Lawyers for Michael Cargill, a gun seller from Texas, challenged the move claiming the ATF had overstepped its bounds in classifying bump stocks with machine guns.
In court on Wednesday, Brian Fletcher, deputy solicitor general in President Joe Biden’s Justice Department, said bump stocks allow a user to “empty a 100-round magazine like the ones used in the Las Vegas shooting in about 10 seconds.”
“Those weapons do exactly what Congress meant to prohibit when it enacted the prohibition on machine guns,” Fletcher said.
Oral arguments, which lasted some two hours, focused on the technical definition of a machine gun in the 1934 law, which was passed during the Prohibition era, well before the invention of the bump stock.
“It’s a very old statute, and it was designed for an obvious problem in the 1930s and Al Capone,” said Justice Neil Gorsuch.
“Maybe they should have written something better,” the conservative justice said. “One might hope they might write something better in the future, but that’s the language we’re stuck with.”
‘Torrent of bullets’
Jonathan Mitchell, representing the Texas bump stack manufacturer, said it was up to Congress to decide if the 1934 law applied to the devices.
“It’s certainly not a decision for a court or for an administrative agency that’s charged with implementing the instructions of Congress,” Mitchell said.
Fletcher, the government lawyer, disagreed.
“In short, we think Congress in 1934 wrote this statute not just for the kinds of devices that existed then, but for other kinds of devices that could be created in the future that would do the same thing,” he said.
Justice Elena Kagan, a liberal, said “a little bit of common sense” should be applied in reading the law.
“What this statute comprehends is a weapon that fires a multitude of shots with a single human action,” Kagan said.
Both a machine gun and a weapon equipped with a bump stock unleash a “torrent of bullets,” she said.
Justice Samuel Alito, a conservative and fierce defender of the Second Amendment, which guarantees Americans the right to own guns, expressed some confusion at one point with Mitchell’s arguments.
“Can you imagine a legislator thinking we should ban machine guns but we should not ban bump stocks?” he asked. “Is there any reason why a legislator might reach that judgment?”
“Stocks can help people who have disabilities, who have problems with finger dexterity people, who have arthritis in their fingers,” Mitchell replied.
The Supreme Court previously expanded gun rights in a 2022 ruling that said Americans have a fundamental right to carry a handgun in public, though certain regulations still exist around the practice.

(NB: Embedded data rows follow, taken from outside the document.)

First-principles data

BLYP run on SrCuTiH6 (F-43m, cubic), neutral copper vacancy (V_{Cu}), 36-atom cell, from the pure elements (remark: doubtful: it includes the strain energy of another functional's geometry) finished: defect formation energy = 0.23 eV
r2SCAN meta-GGA run on Ca2Au3InGa4 (P-4m2), neutral Ca-on-Au antisite (5-fold site), 30-atom cell, from the pure elements finished: defect formation energy = 2.17 eV
PET-OMAD-S (machine-learned potential) run on ordered ZnSe0.125Te0.875 (Cm, monoclinic), neutral tellurium vacancy (V_{Te}) (site 2 of 5), 32-atom cell, from the pure elements finished: defect formation energy = 2.96 eV
GGA-PBEsol run on InAl2Sb3 (Pm), neutral In vacancy (site 1 of 2), 24-atom cell, from the pure elements finished: defect formation energy = 2.24 eV
HSE06+D3(BJ) run on Ta2NbWS8 (Pmm2), neutral W-on-Ta antisite (site 1 of 2), 24-atom cell, from the pure elements (remark: doubtful: it includes the strain energy of another functional's geometry) finished: defect formation energy = 1.00 eV
GGA-PBEsol run on NiAu7 (Fm-3m, cubic), neutral nickel vacancy (V_{Ni}), 32-atom cell, Ni-rich finished: defect formation energy = 0.24 eV
GGA-PBEsol run on PdNi3Se6 (R3, rhombohedral), neutral native palladium interstitial (Pd_{i}), 30-atom cell, from the pure elements finished: defect formation energy = 0.01 eV
r2SCAN+D3(BJ) run on TiSnTaS6 (Cm, monoclinic), neutral native sulfur interstitial (S_{i}), 27-atom cell, from the pure elements finished: defect formation energy = 1.68 eV
HSE06 hybrid DFT run on Ta7VC8 (P-1), neutral Ta vacancy (site 4 of 4), 32-atom cell, from the pure elements (remark: doubtful: it includes the strain energy of another functional's geometry) finished: defect formation energy = 4.96 eV
PET-OMat-S (machine-learned potential) run on MgCd2Te3 (Cm), neutral Cd vacancy (site 1 of 4), 36-atom cell, from the pure elements finished: defect formation energy = 2.22 eV
HSE06 hybrid DFT run on Ba2CoGe2O7 (P-421m), neutral Co-on-Ge antisite, 24-atom cell, from the pure elements (remark: doubtful: it includes the strain energy of another functional's geometry) finished: defect formation energy = 2.85 eV
GGA-PBEsol run on ZnVAlO4 (Imma, orthorhombic), neutral oxygen vacancy (Vac_{O}) (next to 2 Al, 1 V and 1 Zn), 28-atom cell, from the pure elements finished: defect formation energy = 5.27 eV
GGA-PBEsol run on TiPdNiGa (F-43m, cubic), neutral gallium vacancy (V_{Ga}), 32-atom cell, from the pure elements finished: defect formation energy = 2.55 eV
PBEsol+D3(BJ) run on Ga3Al4P7 (R3, rhombohedral), neutral native aluminum interstitial (Al_{i}), 28-atom cell, from the pure elements (remark: doubtful: it includes the strain energy of another functional's geometry) finished: defect formation energy = 3.33 eV
HSE06 hybrid DFT run on CaMgLa2 (P4mm, tetragonal), neutral calcium-on-magnesium antisite defect (Ca_{Mg}), 32-atom cell, from the pure elements (remark: doubtful: it includes the strain energy of another functional's geometry) finished: defect formation energy = 0.51 eV
HSE06 hybrid DFT run on Ta2W2Ru (I4/mmm, tetragonal), neutral ruthenium-on-tantalum antisite defect (Ru_{Ta}), 25-atom cell, from the pure elements (remark: doubtful: it includes the strain energy of another functional's geometry) finished: defect formation energy = 1.51 eV
GGA-PBEsol run on NaScBi2O6 (R3, rhombohedral), neutral scandium-on-bismuth antisite defect (Sc_{Bi}) (site 2 of 2), 30-atom cell, from the pure elements finished: defect formation energy = -5.53 eV
MS-PBEl run on Ga5Al2N5P2 (P1), neutral Ga-on-Al antisite (3-fold site), 28-atom cell, from the pure elements (remark: doubtful: it includes the strain energy of another functional's geometry) finished: defect formation energy = 1.56 eV
GGA-PBEsol run on CaRh2Al2 (P4/nmm, tetragonal), neutral aluminum vacancy (V_{Al}) (5-fold site), 30-atom cell, from the pure elements finished: defect formation energy = 3.00 eV
HSE06 hybrid DFT run on Sc3Te4 (Cmmm, orthorhombic), neutral tellurium-on-scandium antisite defect (Te_{Sc}) (site 2 of 2), 28-atom cell, Sc-rich (remark: doubtful: it includes the strain energy of another functional's geometry) finished: defect formation energy = 5.40 eV
r2SCAN+SOC run on Nb6Mo5Pt (C2/m, monoclinic), neutral molybdenum-on-niobium antisite defect (Mo_{Nb}) (next to 7 Mo, 6 Nb and 1 Pt), 24-atom cell, from the pure elements (remark: doubtful: it includes the strain energy of another functional's geometry) finished: defect formation energy = 0.46 eV
DFT-LDA run on Ga6AlAsSb6 (Imm2, orthorhombic), neutral aluminum-on-antimony antisite defect (Al_{Sb}) (site 2 of 3), 28-atom cell, from the pure elements (remark: doubtful: it includes the strain energy of another functional's geometry) finished: defect formation energy = 1.49 eV
DFT-LDA run on Rb2TeBr4I2 (I4/m, tetragonal), neutral iodine vacancy (V_{I}), 36-atom cell, from the pure elements (remark: doubtful: it includes the strain energy of another functional's geometry) finished: defect formation energy = 1.72 eV
PET-OMAD-S (machine-learned potential) run on NbSi (P213, cubic), neutral hydrogen at an interstitial site (H_{i}), 32-atom cell, Si-rich finished: defect formation energy = -0.24 eV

First-principles data

formula, symmetry, theory, result
Pt3Ge, I4/mcm, r2SCAN meta-GGA, mass density 17.88 g/cm³; energy above the convex hull of competing phases 13 meV atom⁻¹; crystal binding energy relative to isolated atoms 5.54 eV per atom; DOS(E_F) 0.17 per eV per atom
HfSe5, Cmcm, r2SCAN+D4, mass density 6.02 g/cm³; energy above the convex hull of competing phases 27 meV atom⁻¹; DOS(E_F) 0.00 per eV per atom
DFT results

- polar orthorhombic (Pca21) ZrO2 with La on 12.5% of the cation sites and compensating vacancies on 3.12% of the O sites, (111) film at 0% biaxial strain, one quasi-random Zr28La4O62 cell: r2SCAN (remark: not checked against measurements; the polar phase is strongly distorted) unit-cell dimension a 5.292 Å, b lattice parameter 5.154 Å, unit-cell parameter c 5.213 Å
- rock-salt MgO with 1 Be for Mg in 16 formula units, (111) film clamped to the lattice of TiN, space group Cm, pseudocubic axes a ≤ b ≤ c: LDA (remark: not checked against measurements) length of lattice vector a 4.161 Å, b-axis lattice constant 4.162 Å, c-axis length 4.162 Å, cell volume divided by the number of formula units 18.02 Å3, maximum angular distortion of the unit cell from 90° 0.5 °
- polar orthorhombic (Pca21) ZrO2 with Al on 6.25% of the cation sites and compensating vacancies on 1.56% of the O sites, (001) film at -2% biaxial strain, one quasi-random Zr30Al2O63 cell: r2SCAN+rVV10 (remark: not checked against measurements) unit-cell dimension a 5.151 Å, b lattice parameter 4.943 Å, unit-cell parameter c 5.131 Å
- AlN, layered hexagonal, buckling suppressed by constraint, cation-site dopants Ca (4.17%) and Hf (4.17%), stress-free, one quasi-random Al44Ca2Hf2N48 cell: PBEsol (remark: not checked against measurements) unit-cell dimension a 3.349 Å, unit-cell parameter c 4.202 Å
- zinc-blende-type Al0.67Sc0.33N alloyed with Hf, with cation-site fractions of 12.5% Hf and 4.17% compensating vacancies, stress-free, one quasi-random Al24Sc16Hf6N48 cell: LDA (remark: not checked against measurements) unit-cell dimension a 4.580 Å
- Ruddlesden-Popper phase Sr2ZrO4, (001) film at 0% biaxial strain, space group P42/ncm, the ideal Ruddlesden-Popper cell's axes a ≤ b: PBEsol (remark: not checked against measurements) length of lattice vector a 4.139 Å, b-axis lattice constant 4.139 Å, c-axis length 12.416 Å, cell volume divided by the number of formula units 106.38 Å3, average M–X–M angle between connected octahedra 169.5 °
- polar orthorhombic (Pca21) ZrO2 with Y on 6.25% of the cation sites and compensating vacancies on 1.56% of the O sites, (001) film at -1% biaxial strain, one quasi-random Zr30Y2O63 cell: PBEsol (remark: not checked against measurements) unit-cell dimension a 5.213 Å, b lattice parameter 5.015 Å, unit-cell parameter c 5.134 Å
- o-RuZrP, axes b < a < c: r2SCAN length of lattice vector a 6.449 Å, b lattice parameter 3.880 Å, c-axis length 7.318 Å [experimental value: a = 6.401, b = 3.868, c = 7.32 Å (on the paper's own axes)]
- the 180° domain wall on (21-30) in wurtzite Al0.667Ga0.333N, an IDB* with a kink every 2½ cells, whose step moves those kinks, one random arrangement of 216 sites: r2SCAN+rVV10 a-axis length of the single-domain crystal 3.126 Å, single-domain lattice parameter c 5.049 Å
- layered hexagonal (held flat) GaN with Lu on 8.33% of the cation sites, clamped to the wurtzite phase's (0001) plane at -2% biaxial strain, one quasi-random Ga44Lu4N48 cell: r2SCAN+rVV10 (remark: not checked against measurements) unit-cell dimension a 3.157 Å, unit-cell parameter c 5.588 Å
- w-Al0.67Sc0.33N:La with La at 16.7% of cation sites, (0001) film at -3% biaxial strain, one quasi-random Al24Sc16La8N48 cell: r2SCAN+rVV10 (remark: not checked against measurements) unit-cell dimension a 3.314 Å, unit-cell parameter c 5.346 Å
- Pca2₁ Hf0.5Zr0.5O2, stress-free, one quasi-random Hf16Zr16O64 cell: LDA unit-cell dimension a 5.198 Å, b lattice parameter 4.997 Å, unit-cell parameter c 5.014 Å
- w-Al0.83Sc0.17N:Ga with Ga at 50% of cation sites, stress-free, one quasi-random Ga24Al16Sc8N48 cell: PBEsol unit-cell dimension a 3.214 Å, unit-cell parameter c 5.136 Å
- Rh5Ti3 in Pbam, No. 55, axes c < a < b: r2SCAN length of lattice vector a 5.368 Å, b lattice parameter 10.408 Å, c-axis length 4.110 Å [experimental value: a = 5.36, b = 10.42, c = 4.08 Å (diffraction, on the paper's own axes)]
- (Zn, Mo)-codoped w-GaN with Zn on 6.25% and Mo on 2.08% of cation sites, stress-free, one quasi-random Ga44Zn3MoN48 cell: HSE06 (remark: not checked against measurements) unit-cell dimension a 3.197 Å, unit-cell parameter c 5.189 Å
- Pd2As in P-62m: r2SCAN length of lattice vector a 6.662 Å, c-axis length 3.661 Å [experimental value: a = 6.65, c = 3.583 Å (β, Fe2P type (C22), X-ray powder diffraction)]
- AlN in the NaCl (B1) structure containing 8.33% ytterbium on the metal sites, stress-free, one quasi-random Al44Yb4N48 cell: r2SCAN+rVV10 (remark: not checked against measurements) unit-cell dimension a 4.119 Å
- bulk rock-salt NbN, stress-free: r2SCAN+rVV10 (remark: not checked against measurements) lattice constant a 4.403 Å
- wurtzite AlN with Be on 12.5% of the cation sites and Sn on 12.5% of the cation sites, stress-free, one quasi-random Al36Be6Sn6N48 cell: r2SCAN (remark: not checked against measurements) unit-cell dimension a 3.130 Å, unit-cell parameter c 5.011 Å
- polar orthorhombic (Pca21) ZrO2 with Mg on 3.12% of the cation sites and compensating vacancies on 1.56% of the O sites, (001) film at -3% biaxial strain, one quasi-random Zr31MgO63 cell: LDA (remark: not checked against measurements) unit-cell dimension a 5.047 Å, b lattice parameter 4.864 Å, unit-cell parameter c 5.154 Å
- ZB AlN containing 12.5% calcium and 12.5% zirconium (cation basis), stress-free, one quasi-random Al36Ca6Zr6N48 cell: PBEsol (remark: not checked against measurements) unit-cell dimension a 4.551 Å
- rutile TiO2 with 2 Y for Ti and 1 Mo for Ti in 8 formula units, lowest arrangement found, stress-free, space group Imm2, the ideal rutile cell's axes a ≤ b: LDA (remark: not checked against measurements) length of lattice vector a 4.706 Å, b-axis lattice constant 4.706 Å, c-axis length 3.132 Å, cell volume divided by the number of formula units 34.59 Å3, maximum angular distortion of the unit cell from 90° 4.4 °
- anatase TiO2 with 1 In for Ti and 1 Cl for O in 8 formula units, lowest arrangement found, stress-free, space group Cm, the ideal anatase cell's axes a ≤ b: PBEsol (remark: not checked against measurements; functionals give different forms of the anatase cell; its symmetry isn't settled) length of lattice vector a 3.722 Å, b-axis lattice constant 4.411 Å, c-axis length 9.351 Å, cell volume divided by the number of formula units 38.38 Å3, maximum angular distortion of the unit cell from 90° 0.8 °
- AlRu in Pm-3m, No. 221, under a constant hydrostatic pressure of 4 GPa: RPBE length of lattice vector a 3.001 Å [experimental value: AlRu (Pm-3m) at ambient pressure: a = 2.992 Å (diffraction)]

A conservative federal appeals court ruled in March 2023 that a law barring people under domestic violence court orders from owning a gun was unconstitutional.
That case will also be decided by the Supreme Court this year. The justices seemed likely to uphold the domestic violence law when they heard arguments in November.
Polls show a majority of Americans favor stricter gun regulations, but the powerful firearms lobby and mobilized voters supporting the country’s strong firearms culture have made congressional action difficult.